How to combine non-mutually exclusive embeddings


It’s been a while since I’ve watched the courses (I watched v2 sometime early/mid last year). I was thinking about trying to build a CNN with embeddings to do time-series forecasting. My proposed initial architecture is something like the following:

  1. Create datetime-related features (month, day of week, percentage of month, year)
  2. Create event-related data (holidays, local events)
  3. Embed the categorical features (event data, month, day of week)
  4. Concatenate the features for each day
  5. Convolve the features with different window sizes (+/- 7, 5, 3 days)
  6. Batch norm/convolve repeat…
  7. Output a prediction vector for 31 days at a time

My biggest issue is figuring out how to appropriately perform the embeddings for event-related data. Initially, I was going to use only holiday-related events, which are generally mutually exclusive. However, if I allow for local events that my collaborators think will be relevant to the prediction, they are no longer necessarily mutually exclusive (as a concrete example, there may be a music festival and a large conference going on in the same city on the same day).

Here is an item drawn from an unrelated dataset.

Calculated properties

gaseous IrCl(OH) (name: chloro(hydroxo)iridium) was studied in CCSD(T)//ωB97X-D3(BJ) (remark: not checked against measurements), where its vertical electron affinity EA_v equals 2.38 eV, its adiabatic electron affinity equals 2.58 eV and its first VDE of the corresponding monoanion equals 2.69 eV. gaseous ReMe3 (name: trimethylrhenium) was studied in B2GP-PLYP-D3(BJ)//ωB97X-D3(BJ) (remark: not checked against measurements; spin-contaminated), where its vertical electron affinity EA_v equals 0.11 eV. gaseous GeF4 (name: germanium tetrafluoride) was studied in ωB97M-V//ωB97X-D3(BJ) (remark: not checked against measurements), where its vertical electron affinity EA_v equals 0.20 eV, its adiabatic electron affinity equals 1.50 eV and its first VDE of the corresponding monoanion equals 3.68 eV. Within ωB97M-V//ωB97X-D3(BJ), gaseous Fe(C4H6)(CO)2 (name: (butadiene)dicarbonyliron) (remark: not checked against measurements; a ground state's spin is unsure; spin-contaminated) is found to have a vertical electron affinity EA_v of 1.03 eV. gaseous Co(EtCp)2 (name: bis(ethylcyclopentadienyl)cobalt) was studied in B2GP-PLYP-D3(BJ)//ωB97X-D3(BJ) (remark: not checked against measurements), where its vertical electron affinity EA_v equals 0.43 eV, its adiabatic electron affinity equals 0.78 eV and its first VDE of the corresponding monoanion equals 1.35 eV. Within ωB97M-V//ωB97X-D3(BJ), gaseous WCl5(NHMe2) (name: pentachloro(dimethylamine)tungsten) (remark: not checked against measurements) is found to have a vertical electron affinity EA_v of 3.08 eV, an adiabatic electron affinity of 3.37 eV and a first VDE of the corresponding monoanion of 3.57 eV. gaseous Cu(OH)(dmap) (name: (1-dimethylamino-2-propoxo)(hydroxo)copper) was studied in PBE0-D3(BJ)//ωB97X-D3(BJ) (remark: not checked against measurements; the double hybrid and the other functionals disagree), where its vertical electron affinity EA_v equals 0.79 eV, its EA_ad (rearranged anion structure) equals 1.61 eV and its vertical detachment energy of the isomerized anion equals 2.91 eV. gaseous WFCl3 (name: trichlorofluorotungsten) was studied in CCSD(T)//ωB97X-D3(BJ) (remark: not checked against measurements; spin-contaminated), where its vertical electron affinity EA_v equals 1.38 eV.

My question becomes: how do I embed something like “events on day X” where the events that occur on “day X” could be 0, 1, 2, 3… elements long? The simplest thing I can think of would be to embed each one individually, then add them all together (they are just vectors, after all). But this doesn’t feel appropriate. Could I alternatively assume a “longest length” (i.e., most number of events, say 5), encode each event with a number, then use the sorted vector (i.e., [12, 345, 451, 99999, 99999], where 99999 is a stand-in for “no event”) as the key for my embedding lookup?

Is there a better way that someone could think of? I suppose I should just try both of the above suggestions, but if someone has some experience in this sort of thing that I can leverage, that’d be great.